There is a sociopathic policy of the leadership at ACC, which sees staff financially incentivised to push long-term claimants off ACC leading to many of them going on the benefit rather than getting rehabilitation. Now, we have proof that this policy came right from the top. National ministers set arbitrary targets for the number of long-term claimants to be booted.
The financial incentives worked even better than expected with the ‘quotas’ being exceeded by hundreds.
It’s clear that this is all part of National’s privatisation agenda.
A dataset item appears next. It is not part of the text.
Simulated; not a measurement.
{"formula": "Ba4PtTi2O10", "space_group": "Cmce", "property": "point defect", "of": {"defect": "interstitial H"}, "method": {"name": "r²SCAN supercell at one k-point, searched from several starting structures in PBEsol, corrected for its size, and set against HSE06's band edges", "program": "VASP 6.6.1, with our DFT code for the band edges and the permittivity, and pydefect 0.10.1 for the correction"}, "notes": ["Charges from +1 to −1 were calculated, in a supercell of 102 atoms whose images lie 11.0 Å apart. There, at one mean-value k-point, away from Γ, VASP relaxed twelve defect structures with PBEsol, and then, with r²SCAN, the best at each charge that the defect held. A relaxation stops, often at its first step in the second functional, once it is predicted to gain under 4 meV more in the first or 8 meV in the second, and that gain is counted. One that runs out of steps may have up to 50 meV left. The size correction (after Kumagai and Oba) uses a static permittivity of 17 to 35 by axis.", "The remaining notes are on the crystal's structure and ground state.", "In our tests on compounds of Rh, Ir, Pd, Pt or Au with oxygen or a halogen, the gap in r²SCAN was typically 30 to 50% narrower than HSE06's, which may itself be too wide.", "With spin–orbit coupling a gap in r²SCAN is usually too narrow, so it needn't be nearer the real one than the gap without."], "caution": "Some of these results are doubtful; see the notes after them.", "values": {"host_band_gap_eV": 3.71, "stable_charges": [1, 0, -1], "transition_levels": [{"charges": "+1/0", "above_valence_band_eV": 2.6, "below_conduction_band_eV": 1.1, "kind": "electron localised at the defect"}, {"charges": "0/-1", "above_valence_band_eV": null, "below_conduction_band_eV": null}], "formation_energy_with_fermi_level_at_valence_band_top_eV": {"+1": -0.94, "0": 1.66, "-1": 4.67}, "formation_energy_with_fermi_level_in_mid_gap_eV": 0.91, "growth_for_these_energies": {"favours_the_defect": "most", "chemical_potentials_from_elements_at_0_K_eV": {"H": -1.06}, "in_equilibrium_with": ["elemental Pt", "solid Ba(OH)₂ from the Materials Project", "solid BaTiO₃ from the Materials Project"]}, "unpaired_electrons": {"+1": 0, "0": 1, "-1": 0}, "capture_of_a_carrier": {"charge_before": 0, "captures": "hole", "zero_phonon_line_eV": 2.6, "relaxation_energy_eV": 1.37, "mean_phonon_energy_meV": 53, "huang_rhys_factor": 25.7, "classical_barrier_to_nonradiative_capture_eV": 0.28, "emission_peak_if_radiative_eV": 1.23, "emission_width_at_300_K_eV": 0.72}}, "structure": {"cell": {"a": 5.786, "b": 13.403, "c": 13.134}, "sites": [["Ba", "8f", 0, 0.0306, 0.3593], ["Ba", "8f", 0, 0.2346, 0.1049], ["Pt", "4a", 0, 0, 0], ["Ti", "8f", 0, 0.1368, 0.8444], ["O", "8e", 0.25, 0.3767, 0.25], ["O", "8f", 0, 0.0352, 0.151], ["O", "8f", 0, 0.2302, 0.351], ["O", "16g", 0.2251, 0.1095, 0.9615]], "relaxed_in": "r²SCAN", "starting_structure": "a calculated one from the Materials Project"}, "ground_state": {"method": "r²SCAN", "program": "our DFT code", "energy_above_hull_meV_per_atom": 0, "magnetic_order": "none"}, "notes_on_the_results": {"notes": ["Aligned by the mean electrostatic potential, HSE06's valence-band top lies 0.85 eV below r²SCAN's, and its conduction-band bottom 0.46 eV above r²SCAN's, whose gap is 2.40 eV with the supercell's settings. These values leave out spin–orbit coupling, which narrows the ground state's gap by 0.11 eV. Unless it is said below, a deep level stays put while those edges move, so its depth changes by that edge's shift.", "At the level (+1/0) the electron is localised on and around one Pt (one with 6 O neighbours). Its energy is taken from the orbital that it fills, in the distorted cell with that orbital empty, since r²SCAN would spread it out, and moves with the conduction-band bottom from r²SCAN to HSE06. The level (0/−1) isn't settled, since if the localised electron comes out too deep, it comes out too near the conduction band. The crossing (+1/−1) doesn't depend on that, and lies 2.81 eV above the valence-band top.", "At a charge of +1, it has 1 O at 0.97 Å. At a charge of −1, it has 1 O at 0.97 Å. At a charge of 0 the defect has the localised electron. 49% of its orbital is on one Pt, with 36% in all on two O nearby. The Pt's 6 bonds to O, of 2.01 to 2.07 Å, lengthen by between 0.01 and 0.30 Å.", "From H₂ gas at 1000 K and 1 bar, whatever else that would form, H⁺ costs −1.30 eV with the Fermi level at the valence-band top.", "At a charge of 0 the defect can capture a hole from the valence-band top, which frees 2.60 eV. The atoms then move, by 2.6 amu^½ Å in mass-weighted distance, and give 1.37 eV to phonons, so the emission peaks at 1.23 eV. Of that relaxation, 0.26 eV is the correction for the cell's size, mostly for the ions' polarisation beyond it. The motion and its forces are only those within the cell. By the forces that set off that motion, the phonons' mean energy is 53 meV, and so the Huang–Rhys factor is 26. That makes the band 0.64 eV wide at half its height in the cold, and 0.72 eV at 300 K. The two states' parabolas cross 0.28 eV up, which is the classical barrier to capture without light. Any error in HSE06's gap passes into these energies. Stiff modes rule the phonons' mean energy, so the Huang–Rhys factor is a lower bound. The hole is taken from its band's edge, though by this method it first traps itself in this crystal, by 0.55 eV, which would lower the zero-phonon line by as much. In our tests in GaN, this method's emission peaks were 0.15 to 0.9 eV too low.", "In r²SCAN the lowest state at a charge of −1 came from the proton's own structure, and lies 0.37 eV below the best from the other starting structures. From +1 to that state the H stays bonded to O, and one Pt–O bond lengthens from 2.07 to 2.68 Å.", "H is bonded at −1 as it is at +1, so it isn't a hydride there, and the two electrons are on the host. By this method an electron also traps itself in the perfect crystal, by 0.23 eV, so no more than the rest of its depth binds it to the defect.", "These numbers aren't settled, and are only for information. Counted from the valence-band top, the runs put the level (0/−1) at 3.02 eV.", "H₂ and O₂ are taken as no richer than at 1000 K and 1 bar, and all else is at 0 K. Steam and hydrogen's other gaseous compounds are counted only as solids at 0 K, so in a crystal that hydrogen reduces easily the true formation energy is higher. With the Fermi level less than 0.94 eV above the valence-band top its energy is below zero, so it would form until it had pushed the Fermi level back.", "The charge 0 is stable by only 0.21 eV, which is within this method's error, so it may not be stable at all. Only its likeliest places were calculated, so a lower one may have been missed. Only the nearest neighbours are listed, so longer bonds may be left out. In such a compound of Pt and Ti, HSE06's gap may be too wide as well as too narrow, and the levels' depths err with it. The edges' error also passes into the formation energies of charged states, and of those with a shallow or localised carrier.", "The remaining notes are on the crystal's structure and ground state.", "The ground state's band edges weren't searched for again with spin–orbit coupling, so its gap with that may be too wide."], "on_the_method": {"known_error": "This sort of defect wasn't checked systematically, but donors' levels deeper than 0.1 eV were 0.4 eV from measured ones on average, and anion vacancies' 0.6 eV; formation energies were 0.5 eV off for Schottky and Frenkel pairs, nearly all in halides, and a like calculation of neutral oxygen vacancies was 0.8 eV off."}}, "run_times": {"this_property": ["Our DFT code, HSE06 single point with band energies (34 atoms, 24 k-points, bands at 1 k-point): 3.3 min on 32 vCPUs (AMD EPYC).", "Our DFT code, r²SCAN single point with band energies (34 atoms, 75 k-points, bands at 4 k-points): 15 s on 16 vCPUs (AMD EPYC).", "Our DFT code, r²SCAN DFPT Γ-point phonons, permittivity and Born charges with their ground state (34 atoms, 30 k-points, further k-points of its own for the field's response): 3.3 min on 16 vCPUs (AMD EPYC).", "pydefect, finite-size charge corrections, 17 runs: 2 to 4 s each on 4 vCPUs, summing to 49 s.", "Its runs, timed or not, include those on the perfect crystal, and any on an element, but not those behind its hull of competing phases."]}}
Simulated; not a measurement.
{"formula": "C4H6CaN6O8P2", "space_group": "P2_1/c", "property": "refractive index and optical absorption", "method": {"name": "r²SCAN+rVV10 by independent particles, moved to HSE06's gap, without excitons, local fields, phonons or spin–orbit coupling", "program": "dft", "known_error": "In our tests on 54 crystals with direct gaps over 1.2 eV, it missed the refractive index measured below the gap by 3% on average, while Abbe numbers were about a quarter too high, and absorption near the edge was often only half the measured."}, "notes": ["Local fields would lower the index and the absorption most for light polarised perpendicular to its layers. In our tests on four layered semiconductors, that index less the one within the layers was 0.2 to 0.6 too high, so a large birefringence may be half the real one, and a small one many times too small or of the wrong sign.", "The onsets share the error of HSE06's gap. In our tests on 19 crystals other than halides to which it gave over 6 eV, HSE06 missed the measured gap, mostly an edge of absorption, by 0.65 eV on average, and was usually too narrow.", "Coordinates of k are in the reciprocal axes of the conventional cell.", "The remaining notes are on the crystal's structure and ground state.", "The gap in r²SCAN+rVV10 is typically 20 to 30% too narrow, by our tests."], "structure": {"cell": {"a": 9.984, "b": 5.206, "c": 13.779, "beta": 122.67}, "sites": [["Ca", "2a", 0, 0, 0], ["C", "4e", 0.2406, 0.1253, 0.9175], ["C", "4e", 0.4093, 0.2072, 0.3502], ["P", "4e", 0.165, -0.0168, 0.706], ["O", "4e", 0.0338, 0.1635, 0.626], ["O", "4e", 0.1665, 0.7782, 0.1639], ["O", "4e", 0.2196, 0.1298, -0.002], ["O", "4e", 0.476, 0.5681, 0.1237], ["N", "4e", 0.1678, 0.5435, 0.3292], ["N", "4e", 0.3441, 0.1249, 0.761], ["N", "4e", 0.3439, 0.2016, 0.4168], ["H", "4e", 0.0948, 0.6733, 0.3353], ["H", "4e", 0.4002, 0.1027, 0.7176], ["H", "4e", 0.3951, 0.0831, 0.4882]], "relaxed_in": "r²SCAN+rVV10", "starting_structure": "a calculated one from the Materials Cloud three-dimensional crystals database, as copied in the data set Massive Atomic Diversity"}, "values": {"refractive_index_at_long_wavelengths": 1.62, "electronic_permittivity": 2.61, "refractive_index_at_589_nm": 1.63, "refractive_index_at_589_nm_by_polarisation": {"at 47° from a": 1.6, "along b": 1.6, "at 14° from c": 1.7}, "birefringence_at_long_wavelengths": 0.094, "birefringence_at_589_nm": 0.099, "abbe_number": 50, "onset_of_direct_absorption_at_1_per_μm_eV": 6.62, "onset_above_band_gap_eV": 0.02, "onset_of_direct_absorption_at_10_per_μm_eV": 6.69, "direct_absorption_at_589_nm_per_μm": 0, "efficiency_of_an_ideal_solar_cell_0.5_μm_thick_by_direct_absorption_percent": 0.0}, "ground_state": {"method": "r²SCAN+rVV10", "program": "dft", "energy_above_hull_meV_per_atom": 66, "magnetic_order": "none"}, "notes_on_the_results": {"notes": ["Every transition is moved up by 1.15 eV, which makes the least direct gap 6.62 eV, as in HSE06. The band gap in HSE06 is 6.59 eV, and without phonons nothing is absorbed between the two.", "The transition across r²SCAN+rVV10's least direct gap, at the zone-boundary point k = (0.5, 0.5, −0.5), is weak: its Kane energy 2|p|²/m is 0.51 eV, as a mean over polarisations. Several states lie at each end, and the Kane energy is summed over those at one end. The first transition at that point whose mean Kane energy is 1 eV or more lies 0.14 eV higher. But absorption is strong just above that gap, so the transition across the least direct gap doesn't describe the edge.", "Some polarisation reaches 1 per μm at 6.62 eV, and at 6.73 eV all of them do, a spread of 0.11 eV. The first polarisation lies at 47° from c and the last at 10° from a, 85° apart.", "Up to 14 eV, the mean ε₂, smoothed by 0.1 eV, has peaks of 2.6 at 6.9 eV, 4.9 at 7.5 eV, 1.7 at 8.2 eV and 2.4 at 12.4 eV."]}, "run_times": {"this_property": ["HSE06 single point with band energies (54 atoms, 12 k-points, bands at 6 k-points): 39 s on 16 vCPUs (AMD EPYC).", "r²SCAN+rVV10 single point with independent-particle optics (54 atoms, 30 k-points, 270 bands, k·p interpolation between the k-points): 50 s on 16 vCPUs (AMD EPYC).", "r²SCAN+rVV10 single point with independent-particle optics (54 atoms, 30 k-points, 1 k-point for the optics, 102 empty bands): 35 s on 16 vCPUs (AMD EPYC).", "Together these used 33 vCPU-minutes."]}}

General manager of claims management Denise Cosgrove described this policy to a conference of Australian private insurance providers in the language of a private insurer:
“an absolute strategy … and we’re not reporting it as a public measure yet”. Its focus was now on high-cost claims because the “actuarial release”
“Actuarial release” means that, in the fully-funded model where an insurer has to have reserves adequate to cover the future costs of all its existing claims, the insurer doesn’t have to have such large reserves (it can ‘release’ them) because its got the claimants off its books.
That’s obviously attractive in a privatisation agenda because, by getting rid of the people who have the most serious and long-term injuries that will have the largest future costs, ACC can reduce the amount of reserves it needs to hold, which means it can achieve full-funding at an earlier.
Once fully-funded, ACC is in the same financial situation as a private insurer is required to be and, so, ready for privatisation.
If, heaven forbid, National gets a third term, ACC will be one of the last big government operations that has the potential to become a large source of private profit. You can bet the Nats would sell it – and that’s why they’re denying coverage to New Zealanders with costly injuries.